The fragmentation of what was once consolidated and centralized liquidity is viewed by TradFi as a “serious structural threat,” according to Ryan Yoon.
The move by the US Securities and Exchange Commission to allow third parties to list tokenized stocks could create two structural disruptions tied to liquidity and revenue fragmentation, according to Tiger Research.
Liquidity fragmentation could emerge as capital spreads from centralized exchanges across multiple blockchain platforms, Ryan Yoon, director and head of research at Tiger Research, said on Friday.
“Traditional finance views the breakup of its previously consolidated, centralized liquidity as a serious structural threat,” said Yoon.
When the same listed stock is tokenized by third parties across different blockchain networks and decentralized platforms, trading volume and order flow that would normally concentrate on a single venue, such as the New York Stock Exchange or Nasdaq, instead become dispersed across multiple venues, he explained.
“This creates price discrepancies across platforms, increases slippage on large orders, and ultimately degrades overall market efficiency.”
The research was released five days after the US Securities and Exchange Commission announced its “innovation exemption” on Monday, allowing tokenized stocks to be listed by third-party exchanges without requiring approval from the issuer.
Revenue Fragmentation Continues to Pose Market Risk
The second possible structural disruption involves revenue fragmentation, which directly follows the fragmentation of the broader market.
“As tokenized stocks trade across multiple platforms in disaggregated form, financial revenues that should accrue to domestic exchanges instead flow offshore, with direct implications for national financial competitiveness,” said Yoon.
Capital fragmentation is already taking shape, with real-world asset open interest on the Hyperliquid decentralized exchange reaching an all-time high of $2.6 billion this week.
Ryan Yoon concluded that this transition “poses the deepest strategic dilemma for incumbent financial institutions and regulators alike.”
Maja Vujinovic also warned that markets could become divided into “disconnected pools,” creating “dangerous price tracking errors and shadow-shorting vulnerabilities where there aren’t enough localized buyers to stabilize a specific token’s price.”
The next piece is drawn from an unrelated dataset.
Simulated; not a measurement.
{"formula": "K2BiCu3F12", "space_group": "C2/m", "property": "relaxed structure and formation energy", "method": {"name": "r²SCAN+U (U = 3 eV on Cu)", "program": "dft", "known_error": "On oxides, oxysalts and halides of mono- and divalent Cu in our tests, each left out of the fit of its elements' energies, it missed measured formation enthalpies by 0.02 eV per atom on average. Its competing phases and elements may have used any of our builds. Put on one zero, their energies agreed within 0.13 meV per atom in nine of ten, but about one magnetic run in fifty ended in another state."}, "notes": ["A learned potential took the relaxation's first steps, and DFT finished it. No distortion of lower symmetry was looked for, except any that an order of spins or orbitals brings, so the crystal may be unstable against one.", "The values with spin–orbit coupling rest on a further run, with no atom moved and the spins started along c. All the others leave it out. In our tests on four compounds of Pb, formation energies lay 0.12 eV per atom below measured enthalpies on average without the coupling, and 0.03 below with it.", "The hull is built from a list of measured and predicted phases of these elements, in the same method. Most of those were relaxed by a learned potential and then loosely by DFT, which in a few left the potential's cell as it was.", "The energies of the metals with a U, and of O₂, F₂ and Cl₂, each have a shift that is fitted to measured formation enthalpies.", "A label such as Cu1 counts that element's sites, in the structure's order.", "The formation energy is relative to bcc K, rhombohedral Bi, Cu's fitted energy and F₂'s fitted energy.", "Our list of phases has no other structure of this formula, so none was compared.", "Its gap is called direct or indirect in the zone of the magnetic cell, which is twice as large as the crystal's primitive cell and folds its bands.", "In our tests on five chlorides and bromides, the gap in r²SCAN with a U was up to 1.5 eV too narrow. We have tested no fluoride, whose gap may be several eV too narrow.", "r²SCAN+U can choose the wrong magnetic order, or give one to a crystal that really has none.", "Where Cu is beyond divalent, the gap and the moments can be false: r²SCAN with a U gave both to LaCuO₃, whose films are paramagnetic metals (Wang et al., arXiv:2504.07369, 2025).", "With a U, an order of the d orbitals can distort a crystal far more than it really does."], "caution": "Some of these results are doubtful; see the notes after them.", "structure": {"cell": {"a": 13.534, "b": 6.487, "c": 6.722, "beta": 118.98}, "sites": [["K", "4i", 0.3309, 0, 0.1089], ["Bi", "2a", 0, 0, 0], ["Cu", "2c", 0, 0, 0.5], ["Cu", "4f", 0.25, 0.25, 0.5], ["F", "4i", 0.1562, 0, 0.5962], ["F", "4i", 0.3279, 0, 0.5061], ["F", "8j", 0.0214, 0.1971, 0.7234], ["F", "8j", 0.1599, 0.2147, 0.1757]], "relaxed_in": "r²SCAN+U (U = 3 eV on Cu)", "before_relaxation": {"source": "a calculated one from the Alexandria database", "space_group": "R-3m", "cell": {"a": 7.528, "c": 16.527}, "sites": [["K", "6c", 0, 0, 0.3857], ["Bi", "3a", 0, 0, 0], ["Cu", "9d", 0.5, 0, 0.5], ["F", "18h", 0.1266, 0.8734, 0.1506], ["F", "18h", 0.1611, 0.8389, 0.7151]]}}, "values": {"formation_energy_eV_per_atom": -2.274, "energy_above_hull_meV_per_atom": 32, "band_gap_eV": 1.46, "gap_is_direct": false, "least_direct_gap_eV": 1.52, "density_g_per_cm3": 4.54, "volume_Å3_per_atom": 14.34, "magnetic_order": "antiferromagnetic", "kind_of_order_is_decided_in_this_method": true, "net_moment_μB_per_formula_unit": 0.0, "formation_energy_with_spin_orbit_eV_per_atom": -2.24, "band_gap_with_spin_orbit_eV": 1.46, "dimensions_of_bonding": 3, "is_polar": false, "nearest_neighbours_Å": {"Cu–F": 1.89, "Bi–F": 2.35, "K–F": 2.63}, "neighbours": {"K": "8 F at 2.63 to 3.09 Å", "Bi": "8 F (4 at 2.35 and 4 at 2.39 Å) [BiF₈ cube]", "Cu1": "6 F at 1.89 Å [CuF₆ octahedron, angles 85 to 95°]", "Cu2": "6 F (2 at 1.92, 2 at 1.93 and 2 at 2.34 Å) [CuF₆ octahedron, uneven bonds, angles 77 to 103°]", "F1": "3 Cu (1 at 1.89 and 2 at 2.34 Å) and 1 K at 3.09 Å", "F2": "2 Cu at 1.92 Å (115° apart) and 1 K at 2.69 Å", "F3": "1 Cu at 1.89 Å, 1 Bi at 2.39 Å and 1 K at 2.63 Å", "F4": "1 Cu at 1.93 Å, 1 Bi at 2.35 Å (Cu–F–Bi 124°) and 2 K at 2.71 and 2.92 Å"}, "shortest_distances_of_other_pairs_Å": {"Cu–Cu": 3.24, "Bi–Cu": 3.36, "K–Cu": 3.68, "K–K": 3.79}, "lowest_mixture_of_other_formulas": [{"formula": "CuF2", "space_group": "P2_1/c", "share_of_atoms": 0.354, "formation_energy_eV_per_atom": -1.878, "structure_is_from": "the Materials Project"}, {"formula": "K2BiF7", "space_group": "P2_1/c", "share_of_atoms": 0.278, "formation_energy_eV_per_atom": -2.577, "structure_is_by_analogy": true}, {"formula": "KCuF3", "space_group": "I4/mcm", "share_of_atoms": 0.243, "formation_energy_eV_per_atom": -2.417, "structure_is_from": "the Materials Project"}, {"formula": "KBi4F13", "space_group": "I-4", "share_of_atoms": 0.125, "formation_energy_eV_per_atom": -2.702, "structure_is_by_analogy": true}], "energy_above_that_mixture_meV_per_atom": 32}, "notes_on_the_results": {"notes": ["The crystal's relaxation began in space group R-3m with 18 atoms in the primitive cell, and didn't keep that symmetry.", "Through its 8 F, Bi shares edges with 2 Cu, and corners with 4 Cu. Through its 6 F, Cu1 shares edges with 2 Bi, and corners with 4 Cu (Cu–F–Cu 125°). Through its 6 F, Cu2 shares edges with 2 Cu, and corners with 2 Bi and 2 Cu (Cu–F–Cu 125°). That count leaves out K.", "Occupations of the d shells' natural orbitals, out of 1 for each spin, with U = 3 eV on Cu: Cu1, majority 0.99 × 5 and minority 0.99 × 3, 0.46, 0.39; Cu2, majority 1.00 × 2, 0.99 × 3 and minority 1.00, 0.99 × 2, 0.98, 0.22.", "The electrons with a U may settle in several states, and this is the lowest that a search found in this cell. The orbitals with a U have less symmetry than the starting structure, and the atoms were free to follow."]}, "run_times": {"relaxation_and_ground_state": ["The learned potential PET-MAD, first guess at the structure, which DFT may not use (18 atoms): 17 s on 4 vCPUs (AMD EPYC).", "r²SCAN+U single point, 3 runs (18 atoms): from 35 s to 64 s (both of those: 50 k-points, spin-polarised) on 4 vCPUs (Intel Xeon), summing to 2.3 min.", "r²SCAN+U search for the lowest filling of the orbitals, 2 runs (spin-polarised, light settings): 38 s (36 atoms, 9 k-points) and 83 s (18 atoms, 2×2×2 k-mesh) on 4 vCPUs (Intel Xeon).", "r²SCAN+U single point, 11 runs (18 atoms, spin-polarised): from 24 s (50 k-points) to 60 s (98 k-points, light settings) on 4 vCPUs (Intel Xeon), summing to 7.7 min.", "r²SCAN+U single point, 21 runs (spin-polarised): from 11 s (36 atoms, 16 k-points, light settings) to 1.9 min (36 atoms, 64 k-points, light settings) on 16 vCPUs, summing to 11 min.", "r²SCAN+U relaxation, 4 runs (18 atoms, spin-polarised): from 43 s (72 k-points, 2 steps) to 2.8 min (180 k-points, 22 steps) on 16 vCPUs (Intel Xeon), summing to 6.3 min.", "r²SCAN+U single point with band energies, 3 runs (36 atoms, spin-polarised): from 27 s (15 k-points, bands at 10 k-points) to 2.0 min (98 k-points, bands at 64 k-points) on 16 vCPUs (Intel Xeon), summing to 3.1 min.", "r²SCAN+U+SOC single point with band energies (36 atoms, 15 k-points, bands at 10 k-points): 98 s on 16 vCPUs (Intel Xeon).", "Together these used 6.8 vCPU-hours."]}}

Meanwhile, Hester Peirce said on Thursday that any exemption would remain “limited in scope,” permitting only “digital representations of the same underlying equity security that an investor could purchase in the secondary market today.” A final ruling outlining what will and will not be allowed has not yet been finalized.
Markets Gain Multiple Practical Advantages
According to the Blockchain Council, tokenized stocks are argued to offer practical market advantages, including faster settlement, fractional ownership, reduced transaction costs and the possibility of around-the-clock trading.
Global accessibility allows non-US investors to gain exposure to high-demand US stocks without being restricted by limitations imposed by local brokerage platforms.
Brian Vieten said, “We believe this will accelerate the transition of the US financial system from legacy rails to onchain blockchain-based rails.”
“We expect a portion of this flow to eventually flow to high-quality blockchain networks like Bitcoin and Hyperliquid,” he added.